Document segment -

Just when you thought it was safe to be an arrogant twentysomething!

The kids get screwed as Mark Burnett mixes things up. Plus: A very scary robin!

Published November 9, 2001 4:03AM (EST)

It is a night of profundity, betrayal, justice and intellectual challenge on "Survivor."

We see terrible elephants, graceful zebras and a menacing, um, robin redbreast. There are unexpected surprises, including one we'd never seen on "Survivor" before.

There are goats, and Jeff Probst in a cowboy hat.

Oh, yeah: Plus Lindsey gets a big old tick biting into her ass!

- - - - - - - - - - - -

Emotions run deep tonight, on the most confusing "Survivor" yet.

There's something delightful about seeing Brandon, the scornful, useless gay bartender from L.A., whining about the annoying, bitchy women he pledged his troth to in the Samburu tribe two weeks ago.

Last week, the divisions in the camp coalesced, and we watched as the four lazy youngsters -- Brandon, indistinct Kim, the searchingly annoying Lindsey and the stolid and unimaginative Silas -- started picking off the oldsters. Last week they kicked off Linda, the fortysomething from Harvard, and had their sights on Frank, the Regular Army martinet, and Teresa, the go-getter from Florida, in upcoming weeks.

What you are asked to do - According to the "Survivor" recap above, who did the four youngsters kick off last week?

Input data -

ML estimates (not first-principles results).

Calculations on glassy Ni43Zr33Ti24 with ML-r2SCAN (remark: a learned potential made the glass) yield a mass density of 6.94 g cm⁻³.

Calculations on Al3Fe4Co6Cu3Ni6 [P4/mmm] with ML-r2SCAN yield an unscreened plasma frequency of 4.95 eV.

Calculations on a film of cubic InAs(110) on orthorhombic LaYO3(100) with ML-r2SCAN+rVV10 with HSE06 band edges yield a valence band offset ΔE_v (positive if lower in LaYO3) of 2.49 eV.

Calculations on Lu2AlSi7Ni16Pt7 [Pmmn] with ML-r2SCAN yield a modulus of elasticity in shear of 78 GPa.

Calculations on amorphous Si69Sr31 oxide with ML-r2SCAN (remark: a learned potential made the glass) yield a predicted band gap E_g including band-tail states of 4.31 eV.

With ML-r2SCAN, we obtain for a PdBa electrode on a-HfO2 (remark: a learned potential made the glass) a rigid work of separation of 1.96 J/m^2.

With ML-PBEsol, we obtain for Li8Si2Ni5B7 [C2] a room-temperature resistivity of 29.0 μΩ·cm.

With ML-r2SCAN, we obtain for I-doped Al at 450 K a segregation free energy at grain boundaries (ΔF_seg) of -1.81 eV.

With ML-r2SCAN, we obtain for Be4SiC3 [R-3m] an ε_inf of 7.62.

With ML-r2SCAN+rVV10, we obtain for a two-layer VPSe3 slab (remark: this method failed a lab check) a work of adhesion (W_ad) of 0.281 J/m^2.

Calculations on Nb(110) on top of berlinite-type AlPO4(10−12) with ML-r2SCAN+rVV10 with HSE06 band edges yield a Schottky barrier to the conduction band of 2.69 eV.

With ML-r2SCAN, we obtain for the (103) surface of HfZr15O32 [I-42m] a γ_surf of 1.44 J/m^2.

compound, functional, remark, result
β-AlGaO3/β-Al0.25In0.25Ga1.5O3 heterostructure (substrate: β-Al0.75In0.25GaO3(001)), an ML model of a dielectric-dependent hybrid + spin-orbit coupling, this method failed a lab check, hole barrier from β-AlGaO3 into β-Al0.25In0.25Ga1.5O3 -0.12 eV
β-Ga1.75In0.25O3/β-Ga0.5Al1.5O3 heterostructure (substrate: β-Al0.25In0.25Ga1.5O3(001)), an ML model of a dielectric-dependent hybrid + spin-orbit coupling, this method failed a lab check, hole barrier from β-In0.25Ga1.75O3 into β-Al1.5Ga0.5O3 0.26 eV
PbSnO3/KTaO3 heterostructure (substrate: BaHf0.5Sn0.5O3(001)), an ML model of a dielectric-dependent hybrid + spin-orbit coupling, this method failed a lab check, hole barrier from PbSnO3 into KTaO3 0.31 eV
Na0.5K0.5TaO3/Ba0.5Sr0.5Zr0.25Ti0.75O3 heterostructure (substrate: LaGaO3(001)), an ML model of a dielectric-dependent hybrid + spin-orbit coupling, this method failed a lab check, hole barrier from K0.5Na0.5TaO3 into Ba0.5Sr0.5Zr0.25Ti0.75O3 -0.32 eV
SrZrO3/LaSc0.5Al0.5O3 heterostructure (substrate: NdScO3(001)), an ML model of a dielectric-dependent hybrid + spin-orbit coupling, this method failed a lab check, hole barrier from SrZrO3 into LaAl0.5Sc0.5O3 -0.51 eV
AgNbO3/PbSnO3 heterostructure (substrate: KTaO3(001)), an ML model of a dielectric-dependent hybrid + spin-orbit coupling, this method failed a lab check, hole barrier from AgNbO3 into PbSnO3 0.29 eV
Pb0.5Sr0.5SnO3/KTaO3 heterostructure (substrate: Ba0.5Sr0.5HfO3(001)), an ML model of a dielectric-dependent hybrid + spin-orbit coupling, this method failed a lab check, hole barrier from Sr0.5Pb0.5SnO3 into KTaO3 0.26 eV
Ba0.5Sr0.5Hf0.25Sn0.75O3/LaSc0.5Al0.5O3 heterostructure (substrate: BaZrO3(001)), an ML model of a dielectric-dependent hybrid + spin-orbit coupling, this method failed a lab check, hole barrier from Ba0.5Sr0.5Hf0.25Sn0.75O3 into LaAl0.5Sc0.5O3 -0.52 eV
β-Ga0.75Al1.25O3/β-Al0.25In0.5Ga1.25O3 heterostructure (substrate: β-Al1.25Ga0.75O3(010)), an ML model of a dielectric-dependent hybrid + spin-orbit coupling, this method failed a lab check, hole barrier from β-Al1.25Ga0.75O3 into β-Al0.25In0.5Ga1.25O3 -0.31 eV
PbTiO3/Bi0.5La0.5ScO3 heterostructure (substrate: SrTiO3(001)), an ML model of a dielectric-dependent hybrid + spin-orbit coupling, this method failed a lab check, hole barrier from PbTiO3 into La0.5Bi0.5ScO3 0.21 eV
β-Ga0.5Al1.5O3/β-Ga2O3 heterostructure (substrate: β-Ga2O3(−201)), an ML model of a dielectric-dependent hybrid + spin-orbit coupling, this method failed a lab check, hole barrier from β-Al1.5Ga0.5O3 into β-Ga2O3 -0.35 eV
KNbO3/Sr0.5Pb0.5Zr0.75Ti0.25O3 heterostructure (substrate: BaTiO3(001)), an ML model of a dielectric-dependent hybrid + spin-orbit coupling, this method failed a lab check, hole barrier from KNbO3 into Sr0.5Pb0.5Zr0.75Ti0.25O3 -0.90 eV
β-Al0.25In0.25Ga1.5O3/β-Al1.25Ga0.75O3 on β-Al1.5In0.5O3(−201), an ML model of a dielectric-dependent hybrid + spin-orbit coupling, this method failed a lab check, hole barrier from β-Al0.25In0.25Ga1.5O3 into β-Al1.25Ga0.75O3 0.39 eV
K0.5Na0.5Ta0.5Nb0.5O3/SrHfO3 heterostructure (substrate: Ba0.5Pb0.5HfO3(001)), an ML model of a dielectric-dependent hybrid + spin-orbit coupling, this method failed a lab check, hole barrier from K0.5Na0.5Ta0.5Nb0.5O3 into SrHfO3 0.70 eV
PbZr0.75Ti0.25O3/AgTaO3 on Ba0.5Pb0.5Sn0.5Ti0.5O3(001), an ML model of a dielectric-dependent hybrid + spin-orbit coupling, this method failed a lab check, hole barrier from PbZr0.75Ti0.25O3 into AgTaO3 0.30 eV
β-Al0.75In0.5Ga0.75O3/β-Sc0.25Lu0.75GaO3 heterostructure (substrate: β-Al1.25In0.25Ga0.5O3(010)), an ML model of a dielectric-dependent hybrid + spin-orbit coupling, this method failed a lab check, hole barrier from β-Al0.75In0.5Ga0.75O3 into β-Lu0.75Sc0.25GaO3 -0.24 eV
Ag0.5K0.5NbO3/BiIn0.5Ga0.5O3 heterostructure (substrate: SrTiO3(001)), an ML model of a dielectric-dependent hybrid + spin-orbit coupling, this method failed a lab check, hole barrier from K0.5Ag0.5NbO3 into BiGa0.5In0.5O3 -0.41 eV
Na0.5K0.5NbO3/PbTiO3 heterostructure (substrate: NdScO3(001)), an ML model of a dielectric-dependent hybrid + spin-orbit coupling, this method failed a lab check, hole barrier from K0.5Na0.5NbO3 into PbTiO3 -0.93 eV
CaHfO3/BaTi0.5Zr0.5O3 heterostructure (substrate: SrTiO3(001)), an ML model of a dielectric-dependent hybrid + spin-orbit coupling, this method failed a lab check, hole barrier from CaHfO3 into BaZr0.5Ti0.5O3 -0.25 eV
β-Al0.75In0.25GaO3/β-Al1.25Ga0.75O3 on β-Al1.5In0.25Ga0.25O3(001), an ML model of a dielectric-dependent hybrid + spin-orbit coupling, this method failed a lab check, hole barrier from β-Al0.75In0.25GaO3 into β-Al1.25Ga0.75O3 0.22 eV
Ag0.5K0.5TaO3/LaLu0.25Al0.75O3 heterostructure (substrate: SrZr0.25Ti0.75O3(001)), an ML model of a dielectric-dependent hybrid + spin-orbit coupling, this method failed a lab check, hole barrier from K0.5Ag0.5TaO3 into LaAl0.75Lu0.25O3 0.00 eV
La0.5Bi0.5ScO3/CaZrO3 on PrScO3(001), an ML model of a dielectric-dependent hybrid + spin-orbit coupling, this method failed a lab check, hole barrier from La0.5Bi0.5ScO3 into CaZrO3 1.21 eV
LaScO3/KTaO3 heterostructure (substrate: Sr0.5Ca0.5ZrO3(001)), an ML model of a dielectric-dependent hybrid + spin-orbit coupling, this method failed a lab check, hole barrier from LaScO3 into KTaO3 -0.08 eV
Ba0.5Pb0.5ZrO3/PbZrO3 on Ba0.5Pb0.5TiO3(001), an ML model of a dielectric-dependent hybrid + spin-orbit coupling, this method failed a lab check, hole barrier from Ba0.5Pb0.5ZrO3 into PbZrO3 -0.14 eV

* * *

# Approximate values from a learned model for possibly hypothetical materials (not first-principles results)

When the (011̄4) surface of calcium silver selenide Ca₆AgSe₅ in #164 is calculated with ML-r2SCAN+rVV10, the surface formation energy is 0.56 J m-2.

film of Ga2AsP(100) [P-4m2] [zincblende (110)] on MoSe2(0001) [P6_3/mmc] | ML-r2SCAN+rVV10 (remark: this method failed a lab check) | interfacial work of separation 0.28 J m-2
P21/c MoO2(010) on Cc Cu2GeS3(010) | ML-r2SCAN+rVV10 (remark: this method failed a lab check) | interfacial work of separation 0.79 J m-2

Expected output - Linda, the fortysomething from Harvard.